Statistical Techniques Procedure, how much is too much?

Mustapha

Starting to get Involved
Worked at a few fortune 500 companies ranging from class I to class III. The statistical technique procedure was always very detailed, encompassing a whole slew of techniques, sampling, and ways of looking at data. If I needed to understand how to do something or why the sampling rate was as such, I'd reference the work instruction.

Current company has a procedure that's quite literally 6 sentences that says we do GR&Rs, use Minitab, and we use C=0, we may or may not use graphs to make business decisions. As the owner of the document, I feel its lacking only because I'm not used to something so vague, short, and...just lacking detail. The procedure was put in place to meet the ISO13485 requirement and nothing more. I want to update it to include everything that is done at the site, but also don't want to update for the sake of updating because it hurts to look at.
 

Steve Prevette

Deming Disciple
Leader
Super Moderator
Well, having gone through the exercise of writing the "Hanford Trending Primer" Statistical Process Control Library I have some experience with this.

Starting with the bad news first - you don't want to write an "audit trap". If management doesn't want "no stinkin charts" then it does little good to write a procedure requiring use of charts. I was in the odd situation of supporting a facility when we took over the operating contract, and I was asked to review their trending procedure. Come to find out, they were under pressure from the regulator to have a trending procedure, so they lifted my "Hanford Trending Primer" and made it their procedure. I had a good laugh when I was doing the due diligenct and discovered that. I said - this transition is going to be really easy - BUT you are actually going to have to live to your trending procedure (they had not been in reality).
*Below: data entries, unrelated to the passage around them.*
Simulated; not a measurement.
{"film": "amorphous InGaZnO₄ of low density (5.53 g/cm³)", "defect": "an oxygen vacancy", "method": "Plane-wave PAW DFT in VASP 6.6.1, with the potentials In_d, Ga_d_GW, Zn, O and H, at 450 eV, in a periodic amorphous cell of about 72 metal atoms, made self-consistent at the one k-point (¼, ¼, ¼). Each run begins with a rough one in PBEsol, which in a charged cell gives a BRMIX warning, as it starts from neutral atoms. Every run is a single point at a structure that r²SCAN relaxed in our DFT code, in a cell that a learned potential had quenched. A defect's structure is a minimum from a search about one site. It needn't be the lowest there, nor its charge the stable one. The cell has one defect for about 100 O, and a uniform background cancels any charge. Its O are matched to the perfect film's by the least movement, which also names any vacant site, and a distance from the defect is from the nearest of that site and its H. r²SCAN and LAK are meta-GGAs, and HSE06 is a screened hybrid. A quadrupole coupling, as NMR sees it, is C_Q = eQV_zz/h, where V_zz is the largest principal value in size of the electric field gradient at the nucleus, with the atoms at rest and no spin. η is that tensor's asymmetry, from 0 to 1, and near 1 the sign of C_Q means little. Q is 2.85783 for ²H, −25.58 for ¹⁷O, 772 for ¹¹⁵In, 107 for ⁷¹Ga and 122 for ⁶⁷Zn, in mb (Pyykkö, Mol. Phys. 116, 1328, 2018), the last good to 8%. The cores are frozen, so their polarisation is left out. The atoms described are any H, any hydroxyl's O, the nearest metal to any H on metal and, where electrons are trapped, the nearby metal or pair of metals whose spheres gain most s electrons in r²SCAN. Beside an H, those must also match the metals that hold the electrons in our DFT code. In a few per cent of traps, the second metal so chosen holds little of them. If that leaves no O or no metal, the most changed one is added, which is that within 4 Å whose 1s level the defect moves most, up or down. In, Ga and Zn count as bonded to O within 2.65, 2.35 and 2.5 Å, and to H within 2.45, 2.2 and 2.25, and H to O within 1.3.", "film's_making": "The film is modelled by 8 cubic, periodic and stoichiometric cells of 168 atoms, with no surface and no hydrogen of their own. A learned potential cooled each from a melt, at 10 K/ps from 1,900 to 700 K, in a swollen box that it then released, which left it less dense, with wider voids. r²SCAN relaxed the cells to zero pressure, though a cube keeps a shear stress of about 1 GPa, and aged them: it put a vacancy (neutral, and +2) or a proton at each O, or a hydride beside each metal atom, relaxed, undid that and relaxed again, and kept any form that was over 0.04 eV lower with no O–O or metal–metal bond. A wider search can still find lower ones. A sputtered or ALD film isn't made so, and its structure may differ.", "known_errors": "Against PySCF's r²SCAN with all electrons in 11 small molecules, the gradients at In, Ga and Zn were on average 10 to 12% too small with the usual potentials, and 2 to 4% with semicore ones, which free the next s and p shells. With either they were about 4% too small at O, and 3% too large at H. In four cells of amorphous InGaZnO₄, semicore potentials raised In's by 10%, Ga's by 9% and Zn's by 4%. No value here is corrected for that. In five defects' cells with the usual potentials, a cutoff of 600 eV or four k-points moved an element's in r²SCAN by under 1% on average. No larger cell was tried, and no second code has repeated a film.", "lab_check": "Against seven measured couplings of Zn, Ga and O in crystalline oxides and hydroxides, r²SCAN's median miss was 20%, which misses our bar of 15%, LAK's 20% and HSE06's 18%. r²SCAN's were 20 to 26% too small at three Ga, 43% at the one Zn, and up to 17% too large at three O. With semicore potentials, which we tried afterwards, its median miss was 18%. We found none at In or H, or in a film.", "series": "Quadrupole couplings: oxygen vacancies in amorphous InGaZnO₄ of low density (5.53 g/cm³)", "cell": {"name": "cell 5, site 166", "atoms_with_no_defect": "In24 Ga24 Zn24 O96", "side_Å": 13.09, "film's_density_g/cm³": 5.53}, "charge": "0", "metals_about_the_vacant_site_in_the_perfect_film": "GaZn3", "atoms_within_4_Å_of_the_defect_or_described_below,_by_their_numbers_in_this_cell,_xyz_in_Å": "the vacant site: 0.00 0.00 0.00; Zn 57: -0.87 1.47 0.37; Ga 43: 0.59 -0.04 1.72; Zn 59: 0.93 1.20 -1.65; O 120: 2.52 0.49 1.08; O 97: 0.17 -0.09 -2.84; O 145: -1.24 -0.72 2.48; O 79: -2.83 0.95 0.48; O 116: 0.33 1.38 2.91; Zn 69: -2.87 -0.69 1.39; O 157: 1.62 -1.41 2.55; O 163: 2.00 2.66 -0.80; Zn 52: -0.33 -3.12 -1.44; O 141: 0.09 -3.51 0.36; O 136: -1.08 3.37 0.24; O 112: 1.53 -2.64 -1.86; O 110: 2.62 0.38 -2.53; Zn 62: 2.00 -3.14 -0.04; Ga 36: 1.67 -1.29 -3.08; O 144: -2.54 1.32 -2.44; Zn 53: -1.66 -0.27 -3.38; Ga 37: 3.00 2.22 0.69; O 77: -1.62 -2.35 -2.66; Ga 39: 3.33 -1.04 1.80", "nuclei": [{"nucleus": "¹⁷O of atom 116", "is": "the most changed O within 4 Å", "neighbours_(and_how_many_O_each_metal_has)": "Ga at 1.87 Å (4 O), Zn at 1.89 Å (4 O), In at 2.06 Å (5 O)", "from_the_defect_Å": 3.23, "in_the_perfect_film": "Ga at 1.91 Å (5 O), Zn at 1.97 Å (4 O), Zn at 2.13 Å (4 O), In at 2.15 Å (5 O)", "moved_from_there_Å": 0.47, "in_the_perfect_film_in_r²SCAN": {"C_Q_MHz": 2.06, "η": 0.71}, "C_Q_MHz": {"r²SCAN": 3.67, "LAK": 3.27, "HSE06": 3.94}, "η": {"r²SCAN": 0.29, "LAK": 0.34, "HSE06": 0.28}}, {"nucleus": "⁶⁷Zn of atom 57", "is": "a metal with a share of the trapped electrons", "neighbours": "O at 1.91 and 2.03 Å; nearest metal Ga at 2.50 Å", "from_the_defect_Å": 1.75, "in_the_perfect_film": "O at 1.86, 1.99, 2.03 and 2.13 Å; nearest metal Ga at 2.71 Å", "moved_from_there_Å": 0.37, "s_electrons_gained_in_r²SCAN": 0.14, "in_the_perfect_film_in_r²SCAN": {"C_Q_MHz": 26.9, "η": 0.9}, "C_Q_MHz": {"r²SCAN": 38.0, "LAK": 39.0, "HSE06": 39.4}, "η": {"r²SCAN": 0.61, "LAK": 0.62, "HSE06": 0.66}}, {"nucleus": "⁷¹Ga of atom 43", "is": "a metal with a share of the trapped electrons", "neighbours": "O at 1.87, 1.91, 2.09 and 2.10 Å; nearest metal Zn at 2.50 Å", "from_the_defect_Å": 1.81, "in_the_perfect_film": "O at 1.86, 1.91, 1.91, 2.06 and 2.07 Å; nearest metal Zn at 2.71 Å", "moved_from_there_Å": 0.2, "s_electrons_gained_in_r²SCAN": 0.06, "in_the_perfect_film_in_r²SCAN": {"C_Q_MHz": -19.1, "η": 0.41}, "C_Q_MHz": {"r²SCAN": 14.4, "LAK": 15.0, "HSE06": 15.1}, "η": {"r²SCAN": 0.98, "LAK": 0.97, "HSE06": 0.95}}], "other_atoms_within_4_Å": {"columns": "the atom (and its neighbours), its distance from the defect in Å, C_Q in MHz in the perfect film in r²SCAN, the same here in r²SCAN, LAK and HSE06, and η here in r²SCAN", "rows": ["Zn 59 (4 O, was 5 O) 2.25 -32.1 -32.9 -33.4 -34.8 0.77", "O 120 (Ga3) 2.78 4.78 4.65 4.26 4.83 0.78", "O 97 (GaZn2, was GaZn3) 2.85 3.63 4.35 4.03 4.51 0.06", "O 145 (InGaZn2) 2.87 2.57 2.18 2.07 2.23 0.62", "O 79 (InGaZn2) 3.02 -1.65 -1.36 -1.31 -1.39 0.59", "Zn 69 (3 O) 3.27 48.2 49.8 50.4 50.4 0.56", "O 157 (Ga2Zn) 3.34 5.74 5.52 5.17 5.71 0.14", "O 163 (InGaZn) 3.42 4.98 4.60 4.31 4.77 0.56", "Zn 52 (4 O) 3.45 14.4 -25.5 -25.8 -27.1 0.99", "O 141 (InZn2) 3.53 -5.19 3.66 3.49 3.76 0.43", "O 136 (In2Zn) 3.54 4.58 4.78 4.35 5.10 0.52", "O 112 (GaZn2, was GaZn3) 3.57 -2.38 -3.20 -2.91 -3.43 0.75", "O 110 (InGa2Zn) 3.66 -2.28 -2.71 -2.67 -2.75 0.45", "Zn 62 (4 O) 3.72 -21.4 27.8 28.0 28.6 0.91", "Ga 36 (5 O) 3.73 -7.0 -10.6 -10.6 -11.1 0.49", "O 144 (Ga2Zn) 3.76 5.58 5.60 5.26 5.76 0.31", "Zn 53 (5 O) 3.77 -22.6 -26.9 -27.4 -28.0 0.30", "Ga 37 (4 O) 3.79 12.7 12.1 12.0 12.5 0.72", "O 77 (InZn3) 3.90 -2.48 -3.42 -3.18 -3.65 0.97", "Ga 39 (4 O) 3.92 21.7 21.7 21.6 22.6 0.06"]}, "run_times": ["r²SCAN ground state, with core levels and field gradients, in VASP, 2 runs (167 to 168 atoms): 653 to 702 s each on 16 vCPUs (AMD EPYC, Intel Xeon).", "LAK ground state, with core levels and field gradients, in VASP (167 atoms): 916 s on 16 vCPUs (AMD EPYC).", "HSE06 ground state, with core levels and field gradients, in VASP (167 atoms): 3,640 s on 16 vCPUs (AMD EPYC)."]}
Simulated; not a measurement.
{"formula": "Ni3Al", "space_group": "Pmmn", "property": "magnetic ground state among collinear orders", "method": {"name": "r²SCAN", "program": "dft", "known_error": "On metals of V to Ni other than oxides and halides in our tests, it told rightly whether a magnet has a net moment or is an antiferromagnet in 82 of 96, made strong magnets' net moments 14% too large on average, and gave moments to 13 of 22 that have no magnetic order. Its competing phases and elements may have used any of our builds. Put on one zero, their energies agreed within 0.13 meV per atom in nine of ten, but about one magnetic run in fifty ended in another state."}, "notes": ["The moments are spins alone, and a site's is that within a sphere whose radius is about 0.4 of its atom's shortest bond.", "A label such as Ni1 counts that element's sites, in the structure's order.", "Plain r²SCAN's moments in the antiferromagnetic metals that we tested were about right where the measured ones are large, but 1 to 2 μB too high where those are about 2 μB or less. Plain r²SCAN also gives moments, small or large, to many metals that have no magnetic order."], "caution": "Some of these results are doubtful; see the notes after them.", "values": {"magnetic_order": "antiferromagnetic", "kind_of_order_is_decided_in_this_method": false, "net_moment_μB_per_formula_unit": 0.0, "site_moments_μB": {"Ni1": [0.31, -0.31], "Ni2": [0.27, -0.27]}, "list_of_orders": [{"order": "the ground state's order (spins opposed in all of the Ni1–Ni2 pairs at 2.54 Å and all of the Ni1–Ni1 pairs at 3.59 Å)", "energy_meV_per_magnetic_atom": -1.7}, {"order": "parallel spins", "energy_meV_per_magnetic_atom": 0}, {"order": "spins opposed in all of the Ni1–Ni1 pairs at 3.59 Å (0.2 μB on only 1/3 of the Ni)", "energy_meV_per_magnetic_atom": 4.0}]}, "measured": ["Measured on AlNi3 (Pm-3m): net moment 0.0563 μB/atom (at a low temperature).", "Measured on Ni3Al (L12, Pm-3m): saturation moment per atom 0.0575 μB.", "Measured on Ni3Al (Pm-3m): saturation moment per atom 0.0563 μB (magnetization measurement)."], "structure": {"origin_choice": 2, "cell": {"a": 4.049, "b": 5.065, "c": 4.295}, "sites": [["Ni", "2a", 0.25, 0.25, 0.1826], ["Ni", "4e", 0.25, 0.5032, 0.6723], ["Al", "2b", 0.25, 0.75, 0.1725]], "relaxed_in": "r²SCAN", "starting_structure": "a calculated one from the Alexandria database"}, "ground_state": {"method": "r²SCAN", "program": "dft", "energy_above_hull_meV_per_atom": 46}, "notes_on_the_results": {"notes": ["By their coarse meshes of k-points, the list's energies can be several meV off.", "The crystal lies 46 meV per atom above another structure of this formula, one from the Materials Project in space group Pm-3m.", "The magnetic order is undecided, since the lowest states are too close to rank with confidence. One of them has a net moment of 0.6 μB per formula unit, and the values are for another. Spins are parallel out to 2.51 Å, and opposed in all of the Ni1–Ni2 pairs at 2.54 Å and in none of the Ni2–Ni2 pairs at 2.57 Å. DFT often gives a metal weak moments that the real one lacks, so this one's may not be real.", "This is the lowest state found from 28 collinear starts. The list's distances and energies, per Ni, are from rougher runs with fewer k-points, on the structure relaxed from parallel spins. With the two compared states relaxed and with the full k-points, this state lies 2.1 meV per Ni below parallel spins. The list leaves out the state without moments, which lies at +4.7."]}}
4.9}, {"member": "In:Ga:Zn = 1:1:2, cooled at 30 K/ps", "note": "Over 7 of 8 sites, with a standard error of about 1.19. In r²SCAN the defect would probably ionise first at 1 of them.", "r²SCAN": 6.1, "HSE06": 5.5, "DD-PBE0": 5.2, "HISS": 3.9, "HSE06, relaxed": 5.5}, {"member": "In:Ga:Zn = 2:1:2, cooled at 10 K/ps", "note": "Over 7 of 7 sites, with a standard error of about 0.87. In r²SCAN the hop is shallow at 3 of them, where a larger cell would probably lower its barrier.", "HSE06": 4.6, "DD-PBE0": 4.4, "HISS": 3.2, "HSE06, relaxed": 4.5}, {"member": "In:Ga:Zn = 3:1:2, cooled at 10 K/ps", "note": "Over 6 of 7 sites, with a standard error of about 0.96. In r²SCAN the defect would probably ionise first at 2 of them, and the hop is shallow at 2 of them, where a larger cell would probably lower its barrier.", "HSE06": 4.9, "DD-PBE0": 4.8, "HISS": 3.4, "HSE06, relaxed": 4.9}], "agreement": {"margin": 1.69, "all methods": {"on_each_member's_sign": {"agree": 4, "disagree": 0, "too_close_to_tell": 1}, "on_each_pair's_order": {"agree": 4, "disagree": 0, "too_close_to_tell": 6}}, "DD-PBE0 against HSE06": {"on_each_member's_sign": {"agree": 5, "disagree": 0}, "on_each_pair's_order": {"agree": 4, "disagree": 0, "too_close_to_tell": 6}, "mean_difference": -0.3, "mean_absolute_difference_as_percent_of_the_mean_size": 6.8, "mean_absolute_difference_in_changes_between_members_as_percent_of_their_mean_size": null}, "HISS against HSE06": {"on_each_member's_sign": {"agree": 4, "disagree": 0, "too_close_to_tell": 1}, "on_each_pair's_order": {"agree": 4, "disagree": 0, "too_close_to_tell": 6}, "mean_difference": -1.56, "mean_absolute_difference_as_percent_of_the_mean_size": 35.1, "mean_absolute_difference_in_changes_between_members_as_percent_of_their_mean_size": null}, "HSE06, relaxed against HSE06": {"on_each_member's_sign": {"agree": 5, "disagree": 0}, "on_each_pair's_order": {"agree": 4, "disagree": 0, "too_close_to_tell": 6}, "mean_difference": 0.0, "mean_absolute_difference_as_percent_of_the_mean_size": 0.9, "mean_absolute_difference_in_changes_between_members_as_percent_of_their_mean_size": null}, "r²SCAN against HSE06": {"on_each_member's_sign": {"agree": 3, "disagree": 0}, "on_each_pair's_order": {"agree": 2, "disagree": 0, "too_close_to_tell": 1}, "mean_difference": 0.533, "mean_absolute_difference_as_percent_of_the_mean_size": 12.6, "mean_absolute_difference_in_changes_between_members_as_percent_of_their_mean_size": 6.3}}}, {"quantity": "the mean over sites of the barrier of the lowest hop found at charge 0 (from two H on metals to H₂), in eV", "methods_and_checks": ["Plane-wave PAW DFT, in periodic amorphous cells of about 72 metal atoms that a learned potential quenched and r²SCAN relaxed. r²SCAN found the structures, and the hybrids are single points there. DD-PBE0 has 1/ε∞ of exact exchange, and HISS is a double range-separated hybrid. \"HSE06, relaxed\" is no single point, but has each structure converged again in HSE06. At each charge DFT relaxed starting structures about the site, and for a full shell that stayed there a learned potential proposed more. The lowest form at the site was taken, which needn't be the lowest in the cell. Where hops were searched, it then settled, step by step, into any lower minimum that it reaches, with its electrons kept, over less than 0.2 eV or before any hop, and values are for the settled form unless they say otherwise. At charge 0 only forms with both H on metals were searched, and others may lie lower. At +2, which was searched less widely, the pair is H₂, or one H on metal with a hydroxyl near it. A hop moves an O or H by over 1.5 Å to another site, or changes what an H is bonded to. It keeps any trapped electrons all the way, and in r²SCAN has a barrier back of at least 0.15 eV. Its barrier is r²SCAN's highest saddle over the start, with no zero-point energy or correction for images. Where it has several, another may be higher in a hybrid or with its zero-point energy, and so slower. Its end may fall further. A single hop may be undone, so these aren't the activation energies of diffusion. A hop is a site's lowest of its sort in r²SCAN, even where the defect would sooner ionise. A site has no value where none of that sort was converged, so those that have one needn't be typical. Nor has it one in a method in which the hop is shallow, with a filled level at its start or saddle over the conduction edge or within 0.3 eV of it. Two sites that lead to one form count once. The methods share their sites, so they can agree on a difference that is only the sites' scatter, and the margin is only about one standard error of a difference. Against the RPA at the same structures, 36 barriers of defects with H were on average 12% lower in r²SCAN, and 7 to 8% in HSE06 and DD-PBE0, while HISS's scattered by 12%. For 24 of bare vacancies, the root mean square difference was 5% in HSE06 and DD-PBE0, 10% in r²SCAN and 14% in HISS. Converged again in cells eight times as large, in r²SCAN at the lower cutoff, 61 barriers moved by 0.10 eV (root mean square; 12% of their mean), and most where the defect rearranges the film widely. Nine more had saddles whose filled level lay over r²SCAN's conduction edge or within 0.3 eV of it, and at least four of those ionised. Even with their electrons kept at the defect, the nine fell by 25% on average (17% in HSE06 at those structures), and two by over 75%. We found no measured barrier or rate that is known to be this defect's, so these values are unchecked. Models of films' anneals and transistors' drift that were built on like calculations have missed their tests against measurements."], "members": [{"member": "In:Ga:Zn = 0:1:2, cooled at 30 K/ps", "note": "Over 7 of 7 sites, with a standard error of about 0.16.", "r²SCAN": 1.42, "HSE06": 1.54, "DD-PBE0": 1.64, "HISS": 1.76, "HSE06, relaxed": 1.55}, {"member": "In:Ga:Zn = 1:3:6, cooled at 10 K/ps", "note": "Over 8 of 8 sites, with a standard error of about 0.18. In r²SCAN the hop is shallow at 2 of them, where a larger cell would probably lower its barrier.", "HSE06": 1.35, "DD-PBE0": 1.42, "HISS": 1.58, "HSE06, relaxed": 1.35}, {"member": "In:Ga:Zn = 1:1:2, cooled at 30 K/ps", "note": 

0.6681, 0.9936, 0.9507], ["O", 0.6639, 0.8333, 0.9641], ["O", 0.6667, 0.8422, 0.6531], ["O", 0.6615, 0.0196, 0.6974], ["O", 0.3149, 0.6454, 0.9609], ["O", 0.1627, 0.3398, 0.6522], ["Al", 0.7422, 0.042, 0.8382], ["O", 0.3082, 0.9954, 0.7512], ["O", 0.1531, 0.1966, 0.853], ["O", 0.872, 0.9262, 0.7041], ["O", 0.6579, 0.3311, 0.818], ["O", 0.6734, 0.5039, 0.9167], ["Al", 0.648, 0.4996, 0.8375], ["O", 0.8812, 0.731, 0.8055], ["O", 0.9985, 0.5525, 0.8062], ["N", 0.3125, 0.8275, 0.7036], ["O", 0.0204, 0.2063, 0.908], ["O", 0.2952, 0.8659, 0.9094], ["Al", 0.0317, 0.0711, 0.8819], ["N", 0.1882, 0.0422, 0.8969], ["Al", 0.6859, 0.6661, 0.9372], ["Al", 0.4784, 0.5179, 0.8865], ["Al", 0.0448, 0.5637, 0.768], ["O", 0.8653, 0.7071, 0.6564], ["O", 0.3863, 0.0775, 0.847], ["Al", 0.7234, 0.8713, 0.8963], ["O", 0.4957, 0.0291, 0.6545], ["O", 0.714, 0.2981, 0.7063], ["Al", 0.9861, 0.0874, 0.7256], ["N", 0.4904, 0.3601, 0.8638], ["Al", 0.3697, 0.9022, 0.8389], ["O", 0.1551, 0.1479, 0.738], ["Al", 0.0336, 0.3488, 0.6748], ["Al", 0.1808, 0.8446, 0.7286], ["Al", 0.471, 0.016, 0.7675], ["Al", 0.3115, 0.9938, 0.6761], ["Al", 0.1658, 0.7116, 0.9324], ["O", 0.6733, 0.1634, 0.8613], ["O", 0.0372, 0.5157, 0.6541], ["Al", 0.7601, 0.3276, 0.744], ["N", 0.1945, 0.7514, 0.8531], ["Al", 0.3021, 0.5821, 0.7249], ["O", 0.8385, 0.8336, 0.9184], ["Al", 0.0077, 0.363, 0.896], ["Al", 0.8406, 0.6702, 0.7678], ["Al", 0.9933, 0.6864, 0.8333], ["Al", 0.2039, 0.6733, 0.6733], ["Al", 0.3891, 0.7497, 0.7801], ["O", 0.9728, 0.0042, 0.6528], ["N", 0.1697, 0.8541, 0.9595], ["O", 0.5363, 0.8877, 0.8448], ["O", 0.6748, 0.005, 0.9117], ["Al", 0.307, 0.1808, 0.8669], ["O", 0.6408, 0.317, 0.6555], ["O", 0.4049, 0.2854, 0.7689], ["O", 0.8828, 0.0718, 0.7597], ["N", 0.8854, 0.2181, 0.8177], ["Al", 0.535, 0.3436, 0.9388], ["O", 0.7506, 0.4764, 0.7627], ["Al", 0.3185, 0.0269, 0.9295], ["N", 0.836, 0.191, 0.6543], ["O", 0.3642, 0.4179, 0.9164], ["Al", 0.8901, 0.3989, 0.8327], ["O", 0.7375, 0.8984, 0.8094], ["O", 0.1601, 0.3375, 0.9624], ["O", 0.6063, 0.1999, 0.7657], ["O", 0.5189, 0.0026, 0.9643], ["O", 0.3778, 0.8948, 0.7989], ["O", 0.5793, 0.6916, 0.907], ["O", 0.9648, 0.2019, 0.7014], ["O", 0.6589, 0.6747, 0.848], ["Al", 0.3216, 0.1644, 0.738], ["Al", 0.5786, 0.3462, 0.6919], ["Al", 0.5102, 0.677, 0.667], ["O", 0.164, 0.3374, 0.7956], ["Al", 0.6668, 0.167, 0.9009], ["N", 0.4879, 0.6939, 0.7066], ["O", 0.4198, 0.179, 0.7039], ["O", 0.5463, 0.4818, 0.8028], ["O", 0.158, 0.5134, 0.6996], ["O", 0.1712, 0.5379, 0.9111], ["Al", 0.841, 0.5338, 0.897], ["Al", 0.2161, 0.5981, 0.8678], ["Al", 0.5155, 0.7108, 0.8364], ["O", 0.513, 0.1797, 0.9156], ["O", 0.9392, 0.3719, 0.7576], ["O", 0.3944, 0.5177,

Generally I found that facilities that "were in trouble" and management knew it, were very receptive to help from trending and data analytics. Those that did not believe they had any problems hated being told by the chart maker - there may me an issue here, here, and here.

One compromise (at least in the environment I was in) if mangement did not want a formal procedure for trending, I brought forth the "Hanford Trending Procedure" and declared it to be a "desk instruction" for the use of the data analysis personnel. That seemed to work.

I do know that some facilities incorporated the Hanford Trending Primer, but I've been out of the game for the past two years, so don't know the current state. By the way, the Instituted of Nuclear Power Opertors (INPO) reprinted my work in INPO 07-007 which they copyrighted.

Bottom line - I would not recommend trying to write "stricter" requirements for trending if your management will not support it and it will just become an "audit trap". But nothing prevents you from having a handy "desk instruction".
 

Mustapha

Starting to get Involved
Thanks for the response Steve. My intent wasn't to mandate the use of everything I was going to put into the procedure, but rather create a more how to and why. I definitely do not want to fall into the audit trap, so I'm leaning towards creating a more how to work instruction rather than putting a bunch of items in the top level procedure. Appreciate the insight.